*** Passage for review ***

[mythtv-users] Opinion on a P4 Backend // HDD Throughput

Jeff Holicky myth.myth_user at myth.sent.com
Thu Mar 6 04:56:11 UTC 2008


Thanks to all for your feedback - seems I am okay with my setup
and will give it a go.

Next is trying to price out a few FE's - for SD playback and
also, when it is time, to buy some more robust FEs for later HD
playback.
On the splitting of drives - I fully understand where you are all
going with that. I am developer and use Progress (transactional
database/language) [now called Open Edge]. All transactions are
written to the BI (before image) which then writes to the DB and
then the BI records are committed. Works great if the system is
shutdown or crashes since any partial transactions uncommitted
will be backed out automatically upon restart; client disconnect
etc.
Where I am going is that in a perfect world we would have a small
10GB HDD for the O/S; 5GB for logging; 10GB for the "BI" file and
then multiple drives for each "area" (part of the total DB).

*** End of Passage for review ***

What is being asked
In the mailing list message about a P4 backend and HDD throughput, the writer describes the storage "in a perfect world". List every allotment in that description, giving what it is for and the size or number of drives stated.

*** Given information ***

Computed values

Crystal & System & Method & Remark & Result \\
\hline
AlN(0001) (initially 0.75 ML NH$_{2}$ + 0.25 ML NH$_{3}$ filling the Al top sites) with 6.0 Cl atoms per nm² in place of NH$_{2}$ & surface unit cell of 1.00 nm² & HSE06//r2SCAN+rVV10 & a rebuilt layer, which a real surface needn't reach; the polar slab has an unscreened field & change in the vacuum level from the unmodified surface, with potentials aligned deep in the slab 2.20 eV \\
1.85 at.% B-substituted Ge (Fd-3m, impurity density 8.1×10²⁰ cm⁻³) & regularly spaced neutral dopants, constrained to the pristine r2SCAN cell, no SO coupling, CBM assigned to the L point & LAK on r2SCAN geometries & not checked against measurements & doped-to-undoped band velocity ratio at the Fermi surface, corrected for supercell band folding 0.99; unfolded-band spectral weight at k$_{F}$ 99 %; B character of the band at the Fermi surface 1.4 %; projection of the pristine host band onto the atom the dopant replaces, at the Fermi surface 1.9 % \\
loss of one Cl atom from adsorbed SiCl$_{3}$ to the Rh(111) surface, leaving SiCl$_{2}$* and Cl* & - & optB88-vdW//rev-vdW-DF2 & not checked against measurements & ΔE$_{r}$ (each adsorbed species calculated separately) -0.64 eV \\
amorphous InGaZnO_x (In/Ga/Zn molar ratio 3/2/1) & O atom (bonded to 1 In, 2 Ga and 1 Zn; 3.74 Å from the defect) at an O vacancy holding two H (charge +2; as one H on metal and a hydroxyl; the missing O was bonded to 2 In and 1 Zn; nearest metals In at 1.9 Å, Zn at 2.3 Å, In at 2.6 Å, Ga at 2.9 Å and Ga at 3.3 Å) & LAK on r2SCAN geometries & such values missed their lab check; a learned potential made the glass & ¹⁷O quadrupolar coupling constant C_Q 3.32 MHz \\
surface formed by adsorbing HCl on bare GaN(10$\bar{1}$0) at an areal density of 6.1 nm⁻² & reaction HCl(g) → HCl(surface, split or whole), surface unit cell of 0.99 nm² & rev-vdW-DF2//r2SCAN+rVV10 & not checked against measurements & mean differential reaction energy over the range from zero to this coverage -2.76 eV; average ΔE of reaction over the coverage range from 4.1 per nm² to the present coverage -2.32 eV \\
magnesium interstitial in hydrogenated SiCN glass, 39 at.% hydrogen & q = 0, ensemble mean over amorphous models, lowest-energy site in each & DFT (r2SCAN) & this method missed its lab check; the glass is a bond-switching model & first-neighbour distance of the Mg atom 1.90 Å \\
a-InGaZnO$_{4}$ (cooling rate 3 K/ps) & Zn atom (bonded to 5 O at 2.03 to 2.18 Å), quenched sample no. 8, free of defects & HSE06 on r2SCAN geometries & such values missed their lab check; a learned potential made the glass & ⁶⁷Zn quadrupolar coupling constant C_Q 22.6 MHz \\
amorphous SiO$_{2}$ with 4.1 OH groups/nm² & N atom (in a molecule with no bond to the surface; bonded to N and C; accepting an H bond from O) of intact adsorbed benzotriazole, adsorbate coverage of 0.69 per nm² & r2SCAN on r2SCAN+rVV10 geometries & one small patch, and a learned potential made the glass; the surface is metastable, as it has a lower form & Q$_{Bader}$ of N (ground state) -0.65 e; q$_{Bader}$(N) with the core hole (hole charge included) -0.75 e; Bader electrons gained by the adsorbate upon core-hole creation (overestimates the charge transfer) 0.12 \\
loss of one O atom from adsorbed CH$_{3}$CO to the Mo(110) surface, leaving CH$_{3}$C* and O* & - & r2SCAN+rVV10//rev-vdW-DF2 & the same calculation in rev-vdW-DF2 missed its lab check & activation energy from the adsorbed reactant 0.24 eV \\
hydrogenated amorphous carbon with 36 atomic percent hydrogen (simulated as C$_{96}$H$_{54}$) & one HF molecule & transition-state theory on rev-vdW-DF2 on r2SCAN+rVV10 geometries & not checked against measurements; the glass is a bond-switching model; uncertain by an order of magnitude or more; a real film may be far more permeable & log₁₀[P/(mol m⁻¹ s⁻¹ Pa⁻¹)] for the dilute gas at 200 °C, 5-cell median -23.3; log₁₀[P/(mol m⁻¹ s⁻¹ Pa⁻¹)] for the dilute gas at 400 °C, 5-cell median -20.7 \\
a 3-atom Cu cluster on monolayer MoS2 & lowest form found, unreacted with the surface & rev-vdW-DF2 & the same calculation in r2SCAN+rVV10 missed its lab check & E$_{b}$/n relative to isolated adatoms (positive = attractive) 0.55 eV; E_(N−1) + E$_{1}$ − E$_{N}$ (adsorbed clusters and isolated adatom) 0.92 eV; energy per metal atom referenced to the bulk phase of the metal 1.64 eV; cluster binding energy per atom with respect to atoms in vacuum (> 0 if bound) 1.95 eV \\
polar orthorhombic (Pca21) ZrO2 with Gd on 6.25% of the cation sites and compensating vacancies on 1.56% of the O sites & (111) film at -1% biaxial strain, one quasi-random Zr30Gd2O63 cell, uniform polarization reversal with oxygen crossing the cation planes, through Pbcm & r2SCAN+rVV10 & this method missed its lab check; real films switch at far lower fields & E$_{c}$,int from the path's maximum slope, forward direction 15.2 MV/cm; intrinsic E$_{c}$ from the steepest slope of the path (backward) 13.3 MV/cm \\
two-atom system of uncharged Lu and Os in free space & lowest-energy electronic solution found, interaction potential in units of the bare nucleus–nucleus Coulomb energy & scalar-relativistic r2SCAN & not checked against measurements & screening function at an interatomic distance of 1 Å 0.00333 \\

*** End of Given information ***

Exercise answer
- The O/S: a small 10GB HDD
- Logging: 5GB
- The "BI" file: 10GB
- Each "area" (part of the total DB): multiple drives